How to make your own buttermilk in a pinch

Who wants to spend $4 on a quart of buttermilk when you need less than a cup for one recipe? Not me. Here’s what I do instead to make a buttermilk-like substitute for homemade pancake and southern buttermilk biscuit recipes in a pinch and save money doing it.

on a white marble counter, two stainless steel measuring cups sit filled with milk. One cup is homemade buttermilk and the other is plain milk sitting in front of a mixing bowl of flour ready to become from scratch pancakes.
homemade buttermilk on the left, regular milk on the right

What is buttermilk?

It’s exactly what its name says– milk left over from churning butter.

Waste not, want not and all that. Let nothing go to waste in your from scratch kitchen! Use that butter’s milk!

But how many people are actually churning their own butter these days unless they have their own dairy cow (I wish!)

homemade butter on a wooden cutting board
sometimes I DO churn my own butter!

So for majority of us who do not make our own butter and thus, don’t often have left over milk from butter just culturing on the counter, this recipe is for us:

Buttermilk, but make it fast!

1 cup of milk (full fat is best, but can even use half and half)

1 tbsp distilled white vinegar

Here’s how you do it:

Mix the two ingredients together in a cup and allow it to sit for about 15 minutes at room temperature. Then use the “buttermilk” however is needed in your recipe.

Some math may be involved if your recipe calls for only 3/4 cup of buttermilk. Essentially meaning, 3/4 cup of milk plus 3/4 tbsp of distilled white vinegar (it’s okay to eyeball it. Do your best in your own from scratch kitchen, ma’am!)

- - - -

# Action item:
According to the text on homemade buttermilk, how long should the mixture of milk and vinegar sit at room temperature?

# Collected data:

- - - -

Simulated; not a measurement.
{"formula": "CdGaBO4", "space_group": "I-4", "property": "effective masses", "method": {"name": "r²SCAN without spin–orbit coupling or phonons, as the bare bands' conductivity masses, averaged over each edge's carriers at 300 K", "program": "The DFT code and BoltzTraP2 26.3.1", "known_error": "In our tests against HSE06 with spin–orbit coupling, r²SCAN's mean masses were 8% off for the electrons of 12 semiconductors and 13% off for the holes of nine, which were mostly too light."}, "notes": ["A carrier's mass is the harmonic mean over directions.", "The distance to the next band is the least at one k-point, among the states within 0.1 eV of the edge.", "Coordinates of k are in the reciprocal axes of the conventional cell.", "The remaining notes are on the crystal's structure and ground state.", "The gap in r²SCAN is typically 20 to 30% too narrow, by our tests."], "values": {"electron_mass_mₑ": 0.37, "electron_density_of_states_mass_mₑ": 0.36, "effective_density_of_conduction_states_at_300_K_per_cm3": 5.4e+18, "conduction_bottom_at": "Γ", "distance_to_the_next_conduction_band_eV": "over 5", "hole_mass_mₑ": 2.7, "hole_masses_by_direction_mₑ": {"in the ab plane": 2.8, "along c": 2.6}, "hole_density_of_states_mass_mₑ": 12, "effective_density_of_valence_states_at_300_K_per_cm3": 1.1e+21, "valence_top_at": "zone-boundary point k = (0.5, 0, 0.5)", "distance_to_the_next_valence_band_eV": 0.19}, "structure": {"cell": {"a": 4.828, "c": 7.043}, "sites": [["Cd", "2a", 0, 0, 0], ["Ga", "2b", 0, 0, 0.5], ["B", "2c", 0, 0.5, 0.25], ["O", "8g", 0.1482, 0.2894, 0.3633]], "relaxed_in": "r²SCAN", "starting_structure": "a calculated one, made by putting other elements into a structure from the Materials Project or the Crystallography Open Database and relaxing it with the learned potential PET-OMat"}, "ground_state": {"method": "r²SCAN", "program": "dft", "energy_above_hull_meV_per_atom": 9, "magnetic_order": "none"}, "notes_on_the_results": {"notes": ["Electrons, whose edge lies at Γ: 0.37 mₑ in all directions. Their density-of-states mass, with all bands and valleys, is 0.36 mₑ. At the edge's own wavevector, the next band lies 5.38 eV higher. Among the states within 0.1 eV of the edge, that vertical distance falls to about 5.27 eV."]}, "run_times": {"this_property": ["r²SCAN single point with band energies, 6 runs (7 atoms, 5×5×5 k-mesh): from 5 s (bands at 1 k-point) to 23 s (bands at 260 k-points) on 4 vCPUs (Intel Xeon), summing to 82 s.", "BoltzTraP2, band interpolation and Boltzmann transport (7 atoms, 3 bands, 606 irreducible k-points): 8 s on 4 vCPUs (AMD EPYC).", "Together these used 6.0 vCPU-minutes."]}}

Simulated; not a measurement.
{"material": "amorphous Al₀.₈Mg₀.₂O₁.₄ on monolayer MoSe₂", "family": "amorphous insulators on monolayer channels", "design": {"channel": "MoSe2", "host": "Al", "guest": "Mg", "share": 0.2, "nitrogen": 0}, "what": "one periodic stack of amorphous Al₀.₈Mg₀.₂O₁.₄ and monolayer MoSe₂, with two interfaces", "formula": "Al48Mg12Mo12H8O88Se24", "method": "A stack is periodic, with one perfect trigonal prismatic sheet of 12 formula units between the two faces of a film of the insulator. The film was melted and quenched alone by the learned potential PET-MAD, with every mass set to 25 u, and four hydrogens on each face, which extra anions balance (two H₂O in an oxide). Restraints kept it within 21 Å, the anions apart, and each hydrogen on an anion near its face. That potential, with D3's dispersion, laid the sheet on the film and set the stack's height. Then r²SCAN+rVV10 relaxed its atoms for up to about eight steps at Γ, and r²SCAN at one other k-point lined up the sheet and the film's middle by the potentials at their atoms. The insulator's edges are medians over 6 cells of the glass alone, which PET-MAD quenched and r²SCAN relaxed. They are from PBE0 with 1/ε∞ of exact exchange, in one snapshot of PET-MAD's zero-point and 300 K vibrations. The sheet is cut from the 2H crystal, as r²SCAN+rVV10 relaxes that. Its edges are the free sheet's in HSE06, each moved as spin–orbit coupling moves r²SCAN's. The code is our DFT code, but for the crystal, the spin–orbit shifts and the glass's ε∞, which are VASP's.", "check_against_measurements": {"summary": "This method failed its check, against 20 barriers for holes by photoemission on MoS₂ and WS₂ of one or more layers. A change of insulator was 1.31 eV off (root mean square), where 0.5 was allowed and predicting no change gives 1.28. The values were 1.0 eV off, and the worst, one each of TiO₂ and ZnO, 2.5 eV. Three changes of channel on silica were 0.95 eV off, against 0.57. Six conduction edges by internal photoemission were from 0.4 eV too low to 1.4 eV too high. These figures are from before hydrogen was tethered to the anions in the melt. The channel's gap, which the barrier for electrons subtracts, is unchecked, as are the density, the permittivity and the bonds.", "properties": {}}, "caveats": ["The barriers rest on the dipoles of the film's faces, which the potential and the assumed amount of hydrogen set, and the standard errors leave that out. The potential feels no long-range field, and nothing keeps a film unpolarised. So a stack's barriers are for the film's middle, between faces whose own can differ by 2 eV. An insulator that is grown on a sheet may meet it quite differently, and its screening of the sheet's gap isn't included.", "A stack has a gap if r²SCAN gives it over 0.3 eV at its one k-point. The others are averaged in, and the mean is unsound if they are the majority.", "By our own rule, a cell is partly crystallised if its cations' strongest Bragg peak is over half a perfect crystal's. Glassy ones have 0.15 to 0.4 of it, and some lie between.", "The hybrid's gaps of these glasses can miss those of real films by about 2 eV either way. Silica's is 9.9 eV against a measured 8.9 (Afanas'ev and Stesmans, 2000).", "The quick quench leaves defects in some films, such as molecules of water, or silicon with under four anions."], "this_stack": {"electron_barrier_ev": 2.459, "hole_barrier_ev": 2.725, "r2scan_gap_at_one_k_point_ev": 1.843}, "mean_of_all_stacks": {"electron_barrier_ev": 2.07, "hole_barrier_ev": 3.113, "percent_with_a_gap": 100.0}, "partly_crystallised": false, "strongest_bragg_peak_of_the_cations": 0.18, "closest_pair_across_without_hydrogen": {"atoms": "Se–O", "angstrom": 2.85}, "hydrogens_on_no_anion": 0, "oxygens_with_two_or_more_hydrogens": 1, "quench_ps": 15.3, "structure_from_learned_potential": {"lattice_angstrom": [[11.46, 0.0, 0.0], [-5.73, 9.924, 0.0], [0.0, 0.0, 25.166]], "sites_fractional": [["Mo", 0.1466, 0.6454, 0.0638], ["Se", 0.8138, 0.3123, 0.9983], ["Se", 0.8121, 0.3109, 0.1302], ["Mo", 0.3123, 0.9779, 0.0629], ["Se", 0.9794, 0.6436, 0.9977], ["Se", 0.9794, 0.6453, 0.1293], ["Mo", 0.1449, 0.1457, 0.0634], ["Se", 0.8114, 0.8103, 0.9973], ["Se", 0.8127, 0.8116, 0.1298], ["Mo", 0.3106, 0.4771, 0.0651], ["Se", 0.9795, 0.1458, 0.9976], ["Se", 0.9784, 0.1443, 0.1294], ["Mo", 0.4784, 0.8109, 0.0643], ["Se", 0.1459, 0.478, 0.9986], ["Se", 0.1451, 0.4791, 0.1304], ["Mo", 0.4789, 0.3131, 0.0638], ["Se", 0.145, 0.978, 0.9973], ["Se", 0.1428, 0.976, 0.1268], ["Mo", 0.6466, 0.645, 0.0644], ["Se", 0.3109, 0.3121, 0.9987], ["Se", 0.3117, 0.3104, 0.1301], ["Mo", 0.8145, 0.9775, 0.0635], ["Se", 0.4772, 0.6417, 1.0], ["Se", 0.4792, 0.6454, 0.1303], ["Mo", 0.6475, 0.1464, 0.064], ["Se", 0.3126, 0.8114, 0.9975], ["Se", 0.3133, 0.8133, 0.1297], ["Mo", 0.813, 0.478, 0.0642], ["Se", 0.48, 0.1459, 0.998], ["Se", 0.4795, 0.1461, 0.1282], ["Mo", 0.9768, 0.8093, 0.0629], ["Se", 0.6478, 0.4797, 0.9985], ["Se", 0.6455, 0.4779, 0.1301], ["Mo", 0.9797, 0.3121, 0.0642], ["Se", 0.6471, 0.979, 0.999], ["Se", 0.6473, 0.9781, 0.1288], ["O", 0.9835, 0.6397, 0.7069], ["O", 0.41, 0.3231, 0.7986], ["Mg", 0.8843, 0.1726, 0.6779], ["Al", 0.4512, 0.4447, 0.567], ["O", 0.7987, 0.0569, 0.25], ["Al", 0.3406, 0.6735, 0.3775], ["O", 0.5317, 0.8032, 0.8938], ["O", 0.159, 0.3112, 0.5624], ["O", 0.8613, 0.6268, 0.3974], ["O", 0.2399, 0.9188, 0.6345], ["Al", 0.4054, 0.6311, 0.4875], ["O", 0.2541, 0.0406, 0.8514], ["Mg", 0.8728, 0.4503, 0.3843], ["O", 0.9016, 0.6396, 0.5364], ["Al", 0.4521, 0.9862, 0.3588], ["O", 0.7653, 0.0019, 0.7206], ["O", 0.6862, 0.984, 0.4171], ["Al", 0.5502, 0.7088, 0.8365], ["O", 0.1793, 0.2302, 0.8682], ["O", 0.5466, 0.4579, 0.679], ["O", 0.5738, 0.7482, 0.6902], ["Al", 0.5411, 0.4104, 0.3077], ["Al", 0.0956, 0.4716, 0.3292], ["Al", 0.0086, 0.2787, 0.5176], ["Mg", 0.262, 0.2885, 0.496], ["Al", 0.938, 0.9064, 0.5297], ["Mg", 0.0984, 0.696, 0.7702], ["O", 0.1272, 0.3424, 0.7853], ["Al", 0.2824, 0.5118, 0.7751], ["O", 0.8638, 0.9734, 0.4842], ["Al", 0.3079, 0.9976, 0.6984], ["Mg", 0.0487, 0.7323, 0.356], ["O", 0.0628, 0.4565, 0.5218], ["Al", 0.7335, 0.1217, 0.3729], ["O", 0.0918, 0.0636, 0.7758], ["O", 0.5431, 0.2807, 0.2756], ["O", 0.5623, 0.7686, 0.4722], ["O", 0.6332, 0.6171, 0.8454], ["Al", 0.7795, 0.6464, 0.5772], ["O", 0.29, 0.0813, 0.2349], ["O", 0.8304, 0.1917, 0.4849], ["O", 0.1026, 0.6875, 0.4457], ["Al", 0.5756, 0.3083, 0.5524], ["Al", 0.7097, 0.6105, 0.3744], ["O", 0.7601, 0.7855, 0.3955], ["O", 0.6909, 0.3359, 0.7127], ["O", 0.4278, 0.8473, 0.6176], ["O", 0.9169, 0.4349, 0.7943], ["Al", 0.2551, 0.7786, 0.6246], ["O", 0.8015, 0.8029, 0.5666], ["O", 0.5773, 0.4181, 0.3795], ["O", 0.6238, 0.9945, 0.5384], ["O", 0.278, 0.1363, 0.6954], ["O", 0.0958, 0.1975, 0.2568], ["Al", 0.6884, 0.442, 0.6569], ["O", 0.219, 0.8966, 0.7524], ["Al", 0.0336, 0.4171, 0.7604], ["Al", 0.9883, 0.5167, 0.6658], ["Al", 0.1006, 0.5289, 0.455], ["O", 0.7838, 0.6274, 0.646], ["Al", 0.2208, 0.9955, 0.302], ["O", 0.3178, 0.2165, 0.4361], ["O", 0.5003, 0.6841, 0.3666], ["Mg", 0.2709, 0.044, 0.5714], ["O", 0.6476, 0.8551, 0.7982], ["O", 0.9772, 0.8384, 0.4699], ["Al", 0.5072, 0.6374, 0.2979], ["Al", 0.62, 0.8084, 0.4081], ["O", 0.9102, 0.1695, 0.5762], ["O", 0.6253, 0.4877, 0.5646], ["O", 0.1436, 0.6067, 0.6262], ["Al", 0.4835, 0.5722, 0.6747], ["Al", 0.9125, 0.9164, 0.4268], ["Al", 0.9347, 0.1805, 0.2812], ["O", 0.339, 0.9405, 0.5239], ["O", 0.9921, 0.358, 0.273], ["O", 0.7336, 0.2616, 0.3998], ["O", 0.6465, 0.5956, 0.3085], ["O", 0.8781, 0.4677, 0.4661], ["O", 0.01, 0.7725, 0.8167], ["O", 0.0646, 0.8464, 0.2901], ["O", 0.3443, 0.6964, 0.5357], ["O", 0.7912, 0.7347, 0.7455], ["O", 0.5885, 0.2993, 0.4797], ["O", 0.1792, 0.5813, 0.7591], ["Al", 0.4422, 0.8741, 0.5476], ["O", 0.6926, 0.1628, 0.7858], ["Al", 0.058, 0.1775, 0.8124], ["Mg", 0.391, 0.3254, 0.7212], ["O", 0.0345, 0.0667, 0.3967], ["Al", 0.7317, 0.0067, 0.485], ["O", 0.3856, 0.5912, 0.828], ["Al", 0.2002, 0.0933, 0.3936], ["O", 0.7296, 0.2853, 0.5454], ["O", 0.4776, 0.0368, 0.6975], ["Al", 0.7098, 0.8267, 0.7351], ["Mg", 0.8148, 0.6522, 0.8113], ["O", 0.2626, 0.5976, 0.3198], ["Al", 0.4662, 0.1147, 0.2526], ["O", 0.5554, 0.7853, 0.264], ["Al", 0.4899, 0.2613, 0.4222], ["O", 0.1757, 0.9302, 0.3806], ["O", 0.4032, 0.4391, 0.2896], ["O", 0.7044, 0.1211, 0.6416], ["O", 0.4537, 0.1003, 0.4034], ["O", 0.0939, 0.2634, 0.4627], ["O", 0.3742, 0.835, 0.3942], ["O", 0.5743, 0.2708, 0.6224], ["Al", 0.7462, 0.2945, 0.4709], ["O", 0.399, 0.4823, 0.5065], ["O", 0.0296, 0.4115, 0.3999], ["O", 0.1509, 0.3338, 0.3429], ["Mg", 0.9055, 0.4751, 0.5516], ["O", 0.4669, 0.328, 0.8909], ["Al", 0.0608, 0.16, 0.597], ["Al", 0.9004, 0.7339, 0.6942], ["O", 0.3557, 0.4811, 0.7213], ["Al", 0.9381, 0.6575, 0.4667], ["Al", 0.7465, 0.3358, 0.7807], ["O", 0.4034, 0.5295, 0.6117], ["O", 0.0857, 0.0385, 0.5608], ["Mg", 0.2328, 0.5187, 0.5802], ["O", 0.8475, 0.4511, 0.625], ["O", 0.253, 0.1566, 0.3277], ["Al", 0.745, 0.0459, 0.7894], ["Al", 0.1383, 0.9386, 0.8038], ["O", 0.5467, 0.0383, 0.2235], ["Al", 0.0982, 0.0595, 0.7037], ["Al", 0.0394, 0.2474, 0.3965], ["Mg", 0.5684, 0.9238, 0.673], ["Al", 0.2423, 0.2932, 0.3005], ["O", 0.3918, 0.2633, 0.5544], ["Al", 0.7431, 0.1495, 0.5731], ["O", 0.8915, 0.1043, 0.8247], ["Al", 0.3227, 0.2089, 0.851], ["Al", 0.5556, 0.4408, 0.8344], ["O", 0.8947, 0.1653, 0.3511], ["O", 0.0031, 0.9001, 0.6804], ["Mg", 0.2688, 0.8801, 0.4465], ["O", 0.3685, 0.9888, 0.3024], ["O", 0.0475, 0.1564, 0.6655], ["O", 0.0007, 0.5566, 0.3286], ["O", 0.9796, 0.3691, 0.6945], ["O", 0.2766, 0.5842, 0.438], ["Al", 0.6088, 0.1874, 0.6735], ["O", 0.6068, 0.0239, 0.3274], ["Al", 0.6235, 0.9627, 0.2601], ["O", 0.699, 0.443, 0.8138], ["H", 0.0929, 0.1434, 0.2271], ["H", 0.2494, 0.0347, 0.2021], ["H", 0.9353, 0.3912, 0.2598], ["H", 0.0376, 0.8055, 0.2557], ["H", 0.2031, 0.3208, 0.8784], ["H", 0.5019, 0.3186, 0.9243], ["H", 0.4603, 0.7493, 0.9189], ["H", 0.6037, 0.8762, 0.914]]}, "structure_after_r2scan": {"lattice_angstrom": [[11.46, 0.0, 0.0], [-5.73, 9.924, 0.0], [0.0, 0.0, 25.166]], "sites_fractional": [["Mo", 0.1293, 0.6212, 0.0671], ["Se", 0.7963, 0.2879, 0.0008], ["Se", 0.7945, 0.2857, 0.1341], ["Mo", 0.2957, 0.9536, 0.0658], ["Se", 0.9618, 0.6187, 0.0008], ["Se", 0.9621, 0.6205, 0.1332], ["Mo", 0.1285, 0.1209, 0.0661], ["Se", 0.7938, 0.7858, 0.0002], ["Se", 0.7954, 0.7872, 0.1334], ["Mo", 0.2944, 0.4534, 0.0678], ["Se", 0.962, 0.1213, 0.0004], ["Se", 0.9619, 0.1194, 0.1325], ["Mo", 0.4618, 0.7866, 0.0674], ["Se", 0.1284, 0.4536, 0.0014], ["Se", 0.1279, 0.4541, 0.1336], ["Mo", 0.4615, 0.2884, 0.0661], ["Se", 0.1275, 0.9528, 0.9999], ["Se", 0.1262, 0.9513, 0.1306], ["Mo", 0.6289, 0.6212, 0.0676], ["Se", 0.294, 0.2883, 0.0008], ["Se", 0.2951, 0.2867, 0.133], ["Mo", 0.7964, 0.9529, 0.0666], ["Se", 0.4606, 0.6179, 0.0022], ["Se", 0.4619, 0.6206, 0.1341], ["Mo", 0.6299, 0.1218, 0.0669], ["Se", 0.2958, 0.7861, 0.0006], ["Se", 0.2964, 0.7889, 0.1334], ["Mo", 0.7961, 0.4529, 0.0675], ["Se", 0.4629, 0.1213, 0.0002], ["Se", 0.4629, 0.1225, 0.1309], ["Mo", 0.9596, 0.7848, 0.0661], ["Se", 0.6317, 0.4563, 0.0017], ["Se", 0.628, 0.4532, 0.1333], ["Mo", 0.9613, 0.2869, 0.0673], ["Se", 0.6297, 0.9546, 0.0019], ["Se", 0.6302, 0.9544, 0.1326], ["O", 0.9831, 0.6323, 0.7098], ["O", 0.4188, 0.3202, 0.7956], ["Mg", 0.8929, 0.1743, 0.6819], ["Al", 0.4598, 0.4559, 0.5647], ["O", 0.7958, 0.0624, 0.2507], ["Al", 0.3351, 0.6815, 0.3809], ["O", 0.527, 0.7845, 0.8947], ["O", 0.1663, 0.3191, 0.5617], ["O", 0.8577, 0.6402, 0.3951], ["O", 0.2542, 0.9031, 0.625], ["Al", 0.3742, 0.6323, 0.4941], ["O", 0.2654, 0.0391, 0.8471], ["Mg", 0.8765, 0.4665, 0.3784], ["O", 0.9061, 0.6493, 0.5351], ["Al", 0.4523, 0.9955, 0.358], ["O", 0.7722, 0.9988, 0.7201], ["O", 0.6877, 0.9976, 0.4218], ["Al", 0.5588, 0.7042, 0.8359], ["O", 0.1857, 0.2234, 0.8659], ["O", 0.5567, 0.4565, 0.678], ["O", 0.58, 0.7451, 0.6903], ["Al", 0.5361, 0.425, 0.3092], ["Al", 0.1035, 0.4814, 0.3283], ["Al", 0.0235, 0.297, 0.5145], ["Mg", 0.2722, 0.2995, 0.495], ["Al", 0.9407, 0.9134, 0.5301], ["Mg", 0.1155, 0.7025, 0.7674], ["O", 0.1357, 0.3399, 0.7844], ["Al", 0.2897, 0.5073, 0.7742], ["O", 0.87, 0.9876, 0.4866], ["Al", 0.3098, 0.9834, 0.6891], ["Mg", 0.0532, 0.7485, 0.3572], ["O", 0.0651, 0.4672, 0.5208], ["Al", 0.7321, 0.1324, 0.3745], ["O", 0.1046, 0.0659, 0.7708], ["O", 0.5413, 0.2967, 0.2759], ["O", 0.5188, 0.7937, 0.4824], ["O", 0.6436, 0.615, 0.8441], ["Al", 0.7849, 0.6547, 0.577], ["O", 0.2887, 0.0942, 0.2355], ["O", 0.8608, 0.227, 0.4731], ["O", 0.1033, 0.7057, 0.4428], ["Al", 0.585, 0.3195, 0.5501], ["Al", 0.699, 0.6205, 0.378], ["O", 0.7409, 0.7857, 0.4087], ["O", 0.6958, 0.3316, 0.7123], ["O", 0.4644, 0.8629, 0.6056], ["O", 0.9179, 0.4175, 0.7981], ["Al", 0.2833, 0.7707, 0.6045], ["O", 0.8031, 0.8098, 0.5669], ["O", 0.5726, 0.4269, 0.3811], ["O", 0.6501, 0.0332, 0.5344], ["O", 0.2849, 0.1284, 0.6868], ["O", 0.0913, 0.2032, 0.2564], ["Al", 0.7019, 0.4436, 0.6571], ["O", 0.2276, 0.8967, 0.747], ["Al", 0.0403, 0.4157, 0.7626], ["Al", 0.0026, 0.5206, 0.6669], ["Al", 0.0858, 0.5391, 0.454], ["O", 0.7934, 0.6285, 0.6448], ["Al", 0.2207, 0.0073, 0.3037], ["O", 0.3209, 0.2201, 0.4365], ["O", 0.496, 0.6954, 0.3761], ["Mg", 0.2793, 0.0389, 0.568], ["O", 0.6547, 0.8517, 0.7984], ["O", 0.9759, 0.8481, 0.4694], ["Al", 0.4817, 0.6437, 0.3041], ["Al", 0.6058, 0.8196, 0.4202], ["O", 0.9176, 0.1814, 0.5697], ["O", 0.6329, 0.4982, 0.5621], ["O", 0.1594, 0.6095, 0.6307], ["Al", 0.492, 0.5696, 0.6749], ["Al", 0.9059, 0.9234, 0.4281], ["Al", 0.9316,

- - - -

# Output for this task:
About 15 minutes.